CTAPS replaced the time-consuming process of using grease pencils and butcher block
paper for planning air campaigns. During the Gulf War, for instance,
paper ATOs had to be flown daily to aircraft carriers in the Persian Gulf. With CTAPS,
military leaders can transmit the ATOs via satellite from any location to Navy carriers in
the Persian Gulf.
"The difference between the capability we had before and CTAPS now is the
difference between night and day," said Col. Carl Steiling, program director for
theater battle management core systems at the Electronic Systems Center at Hanscom Air
Force Base, Mass.
All carrier air wings, including those assigned to the USS Independence and USS George
Washington in the gulf, have CTAPS terminals that let them receive and use electronic
ATOs. The USS John C. Stennis left Norfolk, Va., Feb. 26 to relieve the George Washington
battle group.
DOD began using an initial test version of CTAPS, Version 5.0, in 1993. CTAPS' latest
software release, which is now available for military units in the Persian Gulf, is
Version 5.1.3. Version 5.2.2 is set for release this month.

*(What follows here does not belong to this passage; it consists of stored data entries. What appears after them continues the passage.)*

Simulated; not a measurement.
{"formula": "Cs3Ca2PaTe6", "space_group": "C2/m", "property": "refractive index and optical absorption", "method": {"name": "r²SCAN+rVV10 by independent particles, moved to HSE06's gap, without excitons, local fields, phonons or spin–orbit coupling", "program": "dft", "known_error": "In our tests on 54 crystals with direct gaps over 1.2 eV, it missed the refractive index measured below the gap by 3% on average, while Abbe numbers were about a quarter too high, and absorption near the edge was often only half the measured."}, "notes": ["If p, d or f levels of Pa and Te form a band edge, spin–orbit coupling mixes them, which can brighten a weak or forbidden transition, though not one that parity forbids, and can shrink the spread between polarisations. r²SCAN+rVV10 misplaces the f levels of Pa, so the transitions from or to them are unreliable.", "The onsets share the error of HSE06's gap. In our three tests on gaps that end in an empty f level, HSE06 without spin–orbit coupling lay 0 to 1.1 eV above the measured optical gap.", "Coordinates of k are in the reciprocal axes of the conventional cell.", "The remaining notes are on the crystal's structure and ground state.", "Few compounds of Pa have been made, so a missing competing phase is likelier than usual.", "The gap in r²SCAN+rVV10 is typically 20 to 30% too narrow, by our tests.", "With spin–orbit coupling a gap in r²SCAN+rVV10 is usually too narrow, so it needn't be nearer the real one than the gap without."], "caution": "Some of these results are doubtful; see the notes after them.", "structure": {"cell": {"a": 7.929, "b": 13.712, "c": 9.206, "beta": 106.54}, "sites": [["Cs", "2a", 0, 0, 0], ["Cs", "4g", 0, 0.3256, 0], ["Ca", "4h", 0, 0.1656, 0.5], ["Pa", "2d", 0, 0.5, 0.5], ["Te", "4i", 0.2499, 0, 0.6952], ["Te", "8j", 0.2217, 0.3417, 0.691]], "relaxed_in": "r²SCAN+rVV10", "starting_structure": "a calculated one from the Alexandria database"}, "values": {"refractive_index_at_long_wavelengths": 2.34, "electronic_permittivity": 5.49, "refractive_index_at_589_nm": 2.6, "refractive_index_at_589_nm_by_polarisation": {"perpendicular to the ab plane": 2.51, "along a": 2.64, "along b": 2.64}, "birefringence_at_long_wavelengths": 0.062, "birefringence_at_589_nm": 0.131, "abbe_number": null, "onset_of_direct_absorption_at_1_per_μm_eV": 2.47, "onset_above_band_gap_eV": 0.1, "onset_of_direct_absorption_at_10_per_μm_eV": 2.7, "direct_absorption_at_589_nm_per_μm": 0, "efficiency_of_an_ideal_solar_cell_0.5_μm_thick_by_direct_absorption_percent": 11.7}, "ground_state": {"method": "r²SCAN+rVV10", "program": "dft", "energy_above_hull_meV_per_atom": 0, "magnetic_order": "none"}, "notes_on_the_results": {"notes": ["Every transition is moved up by 0.87 eV, which makes the least direct gap 2.41 eV, as in HSE06. The band gap in HSE06 is 2.37 eV, and without phonons nothing is absorbed between the two.", "The transition across r²SCAN+rVV10's least direct gap, at a point near k = (0.11, 1, 0.39), is weak: its Kane energy 2|p|²/m is 0.02 eV, as a mean over polarisations. The first transition at that point whose mean Kane energy is 1 eV or more lies 2.09 eV higher.", "Some polarisation reaches 1 per μm at 2.45 eV, and at 2.66 eV all of them do, a spread of 0.21 eV. The first polarisation lies along b and the last along c, 90° apart. In between, the strongest absorption falls back to 1.1 per μm, at 2.59 eV.", "Up to 9 eV, the mean ε₂, smoothed by 0.1 eV, has peaks of 5.3 at 3.0 eV, 6.6 at 4.4 eV, 7.1 at 6.4 eV and 7.9 at 7.2 eV.", "The mean index rises by 0.3752 from 656 to 486 nm, for an Abbe number of 4.3, which doesn't count, since the crystal absorbs at or near those wavelengths.", "Sunlight (AM1.5G) offers 7.9 mA/cm² above the band gap of 2.37 eV, of which a film 500 nm thick on a mirror, with no reflection at its front, absorbs 6.2. With only the radiative loss of a perfect absorber with that gap, a film's efficiency would be 11.7%.", "Spin–orbit coupling, which is left out, narrows the least direct gap by 0.32 eV, and may move the onsets by as much. The absorption at 589 nm could then be much stronger. A solar cell's efficiency could be far from this one."]}, "run_times": {"this_property": ["HSE06 single point with band energies (12 atoms, 3×3×3 k-mesh, bands at 8 k-points): 5.5 min on 16 vCPUs (Intel Xeon).", "r²SCAN+rVV10 single point with independent-particle optics (12 atoms, 36 k-points, 180 bands, k·p interpolation between the k-points): 7.8 min on 4 vCPUs (Intel Xeon).", "r²SCAN+rVV10 single point with independent-particle optics (12 atoms, 36 k-points, 1 k-point for the optics, 49 empty bands): 78 s on 4 vCPUs (Intel Xeon).", "Together these used 2.1 vCPU-hours."]}}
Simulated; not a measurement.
{"formula": "Sc2SbTe", "space_group": "R3m", "property": "orbital make-up of the electronic states", "method": {"name": "r²SCAN+rVV10, with Löwdin's projections of the states", "program": "our DFT code", "known_error": "In our tests on 61 crystals, our DFT code and VASP agreed within 0.05 eV on a centre and 1 point on a share nine times in ten, but another choice of orbitals often changes a share by 10 to 60% of itself, and typically moves a centre by 0.1 eV, or by 0.3 for an early metal's d and 0.7 for a metal's p."}, "notes": ["Our DFT code projects the states on free atoms' orbitals, made orthogonal by Löwdin's method, and our own script averages over energy, so counts and shares are approximate.", "A shell's centre is the mean energy of the middle 80% of its filled states, over all its element's atoms, and its marks are the means around their 10% and 90% points. Its count includes its share of the bonds, so a formally empty shell has one too.", "Energies are from the Fermi level, and states are counted down to −17 eV. A shell may have gaps between its marks, so its centre is a mean and needn't be a level. Weight in a distant band can pull a mark far out, and the centre too.", "Densities of states are of both spins, and are converged to about 5%, except beside narrow peaks and in dips. Those at the Fermi level are averaged over about 0.1 eV, so beside a steep edge they take in its tail.", "The rest of the states lies in shells that aren't named, such as most elements' outer s, or in no orbital, as between the atoms. Most metals' empty p shells aren't projected on, so their neighbours' counts and shares take in part of that weight.", "The d shell of Sc is wide enough to take in part of the neighbours' states, so its weight in the filled states and at the Fermi level can be too high.", "These states are calculated without spin–orbit coupling, which would split Sb 5p and Te 5p."], "caution": "The crystal's structure or ground state is in some doubt; see the notes after the results.", "values": {"filled_shells": {"Sc 3d": {"electrons_per_atom": 1.9, "centre_eV": -2.43, "lower_mark_eV": -6.6, "upper_mark_eV": -0.2}, "Sb 5s": {"electrons_per_atom": 1.6, "centre_eV": -9.86, "lower_mark_eV": -10.5, "upper_mark_eV": -8.4}, "Sb 5p": {"electrons_per_atom": 4.0, "centre_eV": -2.98, "lower_mark_eV": -4.9, "upper_mark_eV": -1.7}, "Te 5s": {"electrons_per_atom": 1.7, "centre_eV": -12.29, "lower_mark_eV": -12.8, "upper_mark_eV": -11.0}, "Te 5p": {"electrons_per_atom": 4.7, "centre_eV": -3.93, "lower_mark_eV": -5.4, "upper_mark_eV": -2.3}}, "states_at_the_fermi_level_per_eV_per_atom": 0.76, "mean_states_per_eV_per_atom_in_ranges_from_the_fermi_level": {"−1.5 to 0 eV": 0.24, "−0.3 to 0 eV": 0.59, "0 to 0.3 eV": 0.65, "0 to 1.5 eV": 0.91}, "shares_at_the_fermi_level_percent": {"Sc 3d": 87, "Sb 5p": 2, "Te 5p": 2, "the rest": 10}, "states_at_the_fermi_level_per_eV_per_atom_of_its_element": {"Sc 3d": 1.32, "Sb 5s": 0.004, "Sb 5p": 0.052, "Te 5s": 0.004, "Te 5p": 0.048}}, "structure": {"cell": {"a": 4.067, "c": 21.313}, "sites": [["Sc", "3a", 0, 0, 0], ["Sc", "3a", 0, 0, 0.1775], ["Sb", "3a", 0, 0, 0.5866], ["Te", "3a", 0, 0, 0.7569]], "relaxed_in": "r²SCAN+rVV10", "starting_structure": "a calculated one from the Alexandria database"}, "ground_state": {"method": "r²SCAN+rVV10", "program": "our DFT code", "energy_above_hull_meV_per_atom": 92, "magnetic_order": "none"}, "notes_on_the_results": {"notes": ["Within 1.5 eV of the Fermi level the density of states, per eV and atom and averaged over about 0.1 eV, is highest (1.57) at the upper end of that range. Within 1.5 eV of the Fermi level it is lowest (0.034) at −0.80 eV.", "The remaining notes are on the crystal's structure and ground state.", "The crystal lies 92 meV per atom above another structure of this formula, one built by analogy with a form of Sc₂CTe, in space group P6_3/mmc."]}, "run_times": {"this_property": ["Our DFT code, r²SCAN+rVV10 single point with density of states (4 atoms, 10×10×10 k-mesh, 19×19×19 k-mesh for the density of states): 26 s on 16 vCPUs (AMD EPYC)."]}}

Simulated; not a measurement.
{"formula": "CdSnSbP", "space_group": "Cc", "property": "surface energy and band edges", "of": {"face": "(1 1 0)", "terminations": ["Cd, with P at 0.49 Å beneath it as cut", "Sb, with Cd at 0.69 Å, Sb at 1.35 Å and Sn at 2.22 Å beneath it as cut"]}, "method": {"name": "r²SCAN+rVV10 on a slab, with HSE06 for the band edges that are marked so", "program": "dft", "known_error": "We haven't tested such a face's values against measurement."}, "notes": ["The surface stress is rough: in our test on one face of a metal, it went from 0.8 to 1.9 N/m with the mesh and the thickness.", "The cut breaks 4.7 Cd–Sb (2.81 to 2.83 Å), 2.4 Cd–P (2.57 Å) and 2.4 Sn–Sb (2.80 Å) bonds per nm², for the two new faces together.", "The slab's two sides differ, so its energy and stress are their means, and any pair of numbers is in the order of the terminations.", "The slab is bare and stoichiometric. A learned potential (PET-OMat) chose its cut and starting positions, from which r²SCAN+rVV10 relaxed it, with its middle held. A reconstruction may have been missed.", "The values leave out spin–orbit coupling."], "caution": "Some of these results are doubtful; see the notes after them.", "values": {"mean_surface_energy_J_per_m2": 0.66, "ionisation_energy_eV": null, "electron_affinity_eV": null, "mean_tensile_surface_stress_averaged_over_directions_N_per_m": 1.2, "outer_atoms_move_out_from_slab_middle_A": [{"Cd": -0.86}, {"Sb": -0.07}]}, "structure": {"cell": {"a": 8.801, "b": 8.81, "c": 7.432, "beta": 125.24}, "sites": [["Cd", "4a", 0, 0.1485, 0], ["Sn", "4a", 0.0355, 0.3877, 0.5012], ["Sb", "4a", 0.1457, 0.121, 0.7504], ["P", "4a", 0.1446, 0.3806, 0.251]], "relaxed_in": "r²SCAN+rVV10", "starting_structure": "a calculated one from the Open Quantum Materials Database", "slab": {"atoms": 32, "thickness_A": 22.3, "surface_cell": {"a": 6.23, "b": 7.43, "gamma": 114.1}}}, "ground_state": {"method": "r²SCAN+rVV10", "program": "dft", "energy_above_hull_meV_per_atom": 20, "magnetic_order": "none"}, "notes_on_the_results": {"notes": ["Once relaxed, the slab seems to have an electric field inside, which tilts its levels from one face to the other. So its levels are unreliable, and aren't given as values.", "Relaxing forms new Sb–Sb bonds of 3.01 Å.", "The slab has no gap, because its faces have states of their own or charge passes between them. Moments or a larger reconstruction could open a gap and lower the energy.", "Another cut of this face gives 0.63 J/m², as the mean of its two sides.", "The remaining notes are on the crystal's structure and ground state.", "In r²SCAN+rVV10, a gap as narrow as this crystal's is often half the real one, or less."]}, "run_times": {"this_property": ["The learned potential PET-OMat, first guess at the structure, which DFT may not use (8 atoms): 8 s on 4 vCPUs (Intel Xeon).", "The learned potential PET-OMat, screening and relaxations of candidate slabs, 4 runs (at most 128 atoms): from 51 s (1 face) to 3.0 min (13 faces) on 16 vCPUs, summing to 6.4 min.", "r²SCAN+rVV10 single point, 36 runs: from 20 s (16 atoms, 90 k-points) to 6.6 min (64 atoms, 36 k-points, cell with vacuum) on 16 vCPUs (AMD EPYC), summing to 68 min.", "r²SCAN+rVV10 single point, 4 runs (8 atoms): from 24 s (150 k-points) to 34 s (140 k-points) on 4 vCPUs (AMD EPYC), summing to 2.0 min.", "r²SCAN+rVV10 relaxation in a fixed cell, 10 runs (cell with vacuum): from 58 s (24 atoms, 12 k-points, 6 steps) to 6.3 min (64 atoms, 18 k-points, 6 steps) on 16 vCPUs (AMD EPYC), summing to 23 min.", "HSE06 single point with band energies, 2 runs (8 atoms, 75 k-points): 61 s (bands at 4 k-points) and 77 s (bands at 5 k-points) on 16 vCPUs (Intel Xeon).", "r²SCAN+rVV10 single point with band energies (8 atoms, 75 k-points, bands at 1 k-point): 13 s on 4 vCPUs (AMD EPYC).", "r²SCAN+rVV10 single point with band energies, 3 runs (64 atoms, bands at 17 k-points, cell with vacuum): from 3.7 min (12 k-points) to 5.7 min (36 k-points) on 16 vCPUs (AMD EPYC), summing to 14 min.", "HSE06 single point (24 atoms, 12 k-points, cell with vacuum): 19 min on 16 vCPUs (AMD EPYC).", "HSE06 single point, 3 runs (48 atoms, cell with vacuum): from 35 min (6 k-points) to 74 min (8 k-points) on 32 vCPUs (AMD EPYC), summing to 2.6 h.", "Together these used 118 vCPU-hours.", "These runs were for 7 cuts of its faces together."]}}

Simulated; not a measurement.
{"formula": "Sr2(O2)F2", "space_group": "C2/m", "property": "Seebeck coefficient against doping and temperature", "of": {"carriers": "holes"}, "method": {"name": "Boltzmann equation at a constant relaxation time, on HSE06's bands with spin–orbit coupling, as our own script fitted them to its levels and r²SCAN's", "program": "The DFT code and BoltzTraP2 26.3.1", "known_error": "In our only tests with gaps over 1 eV in r²SCAN, on three oxides and TiCoSb, whose gaps reach 2.2 eV, it fell short of all 14 measured coefficients, typically by a third."}, "notes": ["BoltzTraP2 interpolated the bands from 623 k-points that symmetry leaves distinct, and misses further points near the edges by about 1 meV.", "Each mass is that of one parabolic band with as many holes and the same conductivity or Seebeck coefficient.", "While one sign of carrier conducts, the coefficient depends on how the relaxation time changes with energy, and not on its length. The second set of values has scattering in proportion to the density of states, which in doped crystals missed measurements by more, nearly always falling short, and sometimes had the wrong sign.", "Doping only moves the Fermi level in the static crystal's bands, which is crude at 10²¹ per cm³. Phonon drag and polarons are left out, and whether the crystal can be so doped or so heated isn't calculated.", "The remaining notes are on the crystal's structure and ground state.", "The gap in r²SCAN is typically 20 to 30% too narrow, by our tests."], "caution": "Some of these results are doubtful; see the notes after them.", "structure": {"cell": {"a": 6.43, "b": 4.43, "c": 6.546, "beta": 93.71}, "sites": [["Sr", "4i", 0.1983, 0, 0.7594], ["O", "4g", 0, 0.3318, 0], ["F", "4i", 0.1845, 0, 0.3753]], "relaxed_in": "r²SCAN", "starting_structure": "a calculated one from the Open Quantum Materials Database"}, "values": {"net_doping_per_cm3": [1e+18, 1e+19, 1e+20, 1e+21], "seebeck_coefficient_microvolt_per_K": {"300 K": [655, 457, 259, 72], "600 K": [717, 519, 320, 130], "900 K": [766, 568, 370, 180]}, "seebeck_coefficient_with_scattering_by_density_of_states_microvolt_per_K": {"300 K": [643, 444, 246, 52], "600 K": [690, 492, 293, 90], "900 K": [724, 525, 327, 127]}, "seebeck_coefficient_by_axis_microvolt_per_K": {"best conducting": {"300 K": [659, 461, 263, 79], "600 K": [724, 526, 328, 137], "900 K": [770, 572, 374, 182]}, "second": {"300 K": [649, 450, 252, 59], "600 K": [704, 506, 308, 115], "900 K": [758, 560, 362, 175]}, "third": {"300 K": [711, 513, 314, 100], "600 K": [797, 599, 401, 218], "900 K": [883, 684, 487, 298]}}, "conductivity_over_relaxation_time_1e18_per_ohm_m_s": {"300 K": [0.011, 0.11, 1.0, 9.3], "600 K": [0.0089, 0.089, 0.88, 7.6], "900 K": [0.007, 0.069, 0.69, 6.0]}, "conductivity_over_relaxation_time_by_axis_1e18_per_ohm_m_s": {"best conducting": {"300 K": [0.019, 0.19, 1.9, 18], "600 K": [0.017, 0.17, 1.7, 15], "900 K": [0.014, 0.14, 1.3, 12]}, "second": {"300 K": [0.012, 0.12, 1.2, 9.9], "600 K": [0.0097, 0.097, 0.95, 7.6], "900 K": [0.0072, 0.071, 0.7, 5.9]}, "third": {"300 K": [2.6e-05, 0.00026, 0.0028, 0.04], "600 K": [3.6e-05, 0.00036, 0.0037, 0.041], "900 K": [4.5e-05, 0.00045, 0.0046, 0.05]}}, "fermi_level_below_the_valence_band_top_eV": {"300 K": [-0.15, -0.09, -0.02, 0.08], "600 K": [-0.33, -0.21, -0.09, 0.06], "900 K": [-0.55, -0.37, -0.19, 0.01]}, "conductivity_mass_in_electron_masses": {"300 K": [2.7, 2.7, 2.7, 3.0], "600 K": [3.2, 3.2, 3.2, 3.7], "900 K": [4.1, 4.1, 4.1, 4.7]}, "seebeck_mass_in_electron_masses": {"300 K": [3.5, 3.5, 3.4, 2.5], "600 K": [2.8, 2.8, 2.8, 2.5], "900 K": [2.8, 2.8, 2.7, 2.7]}, "highest_power_factor_over_relaxation_time_1e10_W_per_m_K2_s": {"300 K": 8.4, "600 K": 14, "900 K": 20}, "doping_at_that_power_factor_per_cm3": {"300 K": 3e+20, "600 K": 5e+20, "900 K": 1e+21}, "seebeck_coefficient_at_that_power_factor_microvolt_per_K": {"300 K": 174, "600 K": 178, "900 K": 180}, "gap_of_these_bands_eV": 5.03}, "ground_state": {"method": "r²SCAN", "program": "dft", "energy_above_hull_meV_per_atom": 22, "magnetic_order": "none"}, "notes_on_the_results": {"notes": ["The bands are r²SCAN's, corrected by a fit to HSE06's own levels at 68 k-points. Near the edges the fit misses a point that is left out of it by about 3 meV, on average.", "The bands have a gap of 5.03 eV, against a gap of 3.51 eV in r²SCAN with spin–orbit coupling.", "Within 0.3 eV of their top, the valence bands have maxima at the zone-boundary point k = (1, 0, 0) (one valley) and at the zone-boundary point k = (1, 0, 0) (one valley, 0.29 eV lower). Here k is in the reciprocal axes of the conventional cell. Valleys with a barrier of under 15 meV between them count as one.", "The values without an axis are for grains of all orientations side by side. In so low a symmetry the axes are the conductivity's principal ones, which are found anew at each doping and temperature. It can conduct under 5% as well along the third as it does at best, so the coefficient there is of little use.", "The highest power factor is sought among the dopings of 10¹⁷ to 10²¹ per cm³ that give the coefficient the carriers' own sign, and leave the Fermi level within 0.5 eV of the gap. At 900 K it is still rising at one of those limits."]}, "run_times": {"this_property": ["r²SCAN+SOC single point with band energies, 4 runs (6 atoms, 100 k-points): from 15 s (bands at 149 k-points) to 19 s (bands at 267 k-points) on 16 vCPUs (Intel Xeon), summing to 65 s.", "r²SCAN+SOC single point with band energies, 3 runs (6 atoms, 100 k-points): from 7 s (bands at 9 k-points) to 16 s (bands at 16 k-points) on 4 vCPUs, summing to 31 s.", "Gaussian-process model of a hybrid's correction to the bands, 3 runs: 1 to 2 s each on 4 vCPUs (AMD EPYC), summing to 5 s.", "HSE06+SOC single point with band energies, 2 runs (6 atoms, 63 k-points, light settings): 34 s (bands at 20 k-points) and 38 s (bands at 28 k-points) on 16 vCPUs (Intel Xeon).", "BoltzTraP2, band interpolation and Boltzmann transport (6 atoms, 3 bands, 623 irreducible k-points): 9 s on 4 vCPUs (AMD EPYC).", "BoltzTraP2, band interpolation and search for valleys (6 atoms, 3 bands, 623 irreducible k-points): 7 s on 4 vCPUs (AMD EPYC).", "Together these used 40 vCPU-minutes."]}}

In the latest crisis with Iraq, Saudi Arabia barred American warplanes from launching
air strikes from Saudi soil, putting a greater burden for carrier-based air strikes.
If carriers assume the role of the Joint Force Air Component Commander group and
compile the ATOs, CTAPS will let them coordinate air strikes from the ship and direct the
other service's warplanes, DOD officials said.
The JFACC Planning Tool, a new software prototype developed by the Defense Advanced
Research Projects Agency and the Air Force, reduces preparation of an ATO to a matter of
hours. During the Gulf War, creating each day's ATO took as long as two days.
"The JFACC Planning Tool has been incorporated into our system and now is
considered to be a joint application for all the services," Steiling said.
"Previously it had been a manual-intensive operation to go from national
objectives to JFACC objectives to actual objectives for the air campaign for that
day," he said.
The databases, including CTAPS, the Combat Intelligence System and the Wing Command and
Control System will be under the umbrella of the Theater Battle Management Core System.
TBMCS will serve as a single database for all ATO planning. The system can alert
warplanes of target changes in midflight.
Lockheed Martin Corp. won the five-year, $150 million TBMCS integration and development
contract from the Air Force in 1995.
The work is being carried out at Lockheed's Mission Systems office in Colorado Springs,
Colo. TBMCS Version 1.0 will fully integrate the systems.
The Air Force plans to field test it in September and release an operational version
soon after.
TBMCS complies with the Defense Information Infrastructure's Common Operating
Environment. The Air Force and Marine Corps will run the software on Sun Microsystems Inc.
workstations. Navy users will run it on Hewlett-Packard Co. workstations.
"As we move beyond Version 1.0 there will be a lot more use of PCs," Steiling
said. "However, it's going to be a cost-effective, business-type decision whether to
migrate these database applications to PC platforms or continue to host them on Unix
platforms."
Another DARPA project, called JFACC After Next, seeks to shorten the air operations
cycle further by reducing the number of databases used in planning air campaigns. Logicon
Inc. of Torrance, Calif., won the integration contract for JFACC After Next.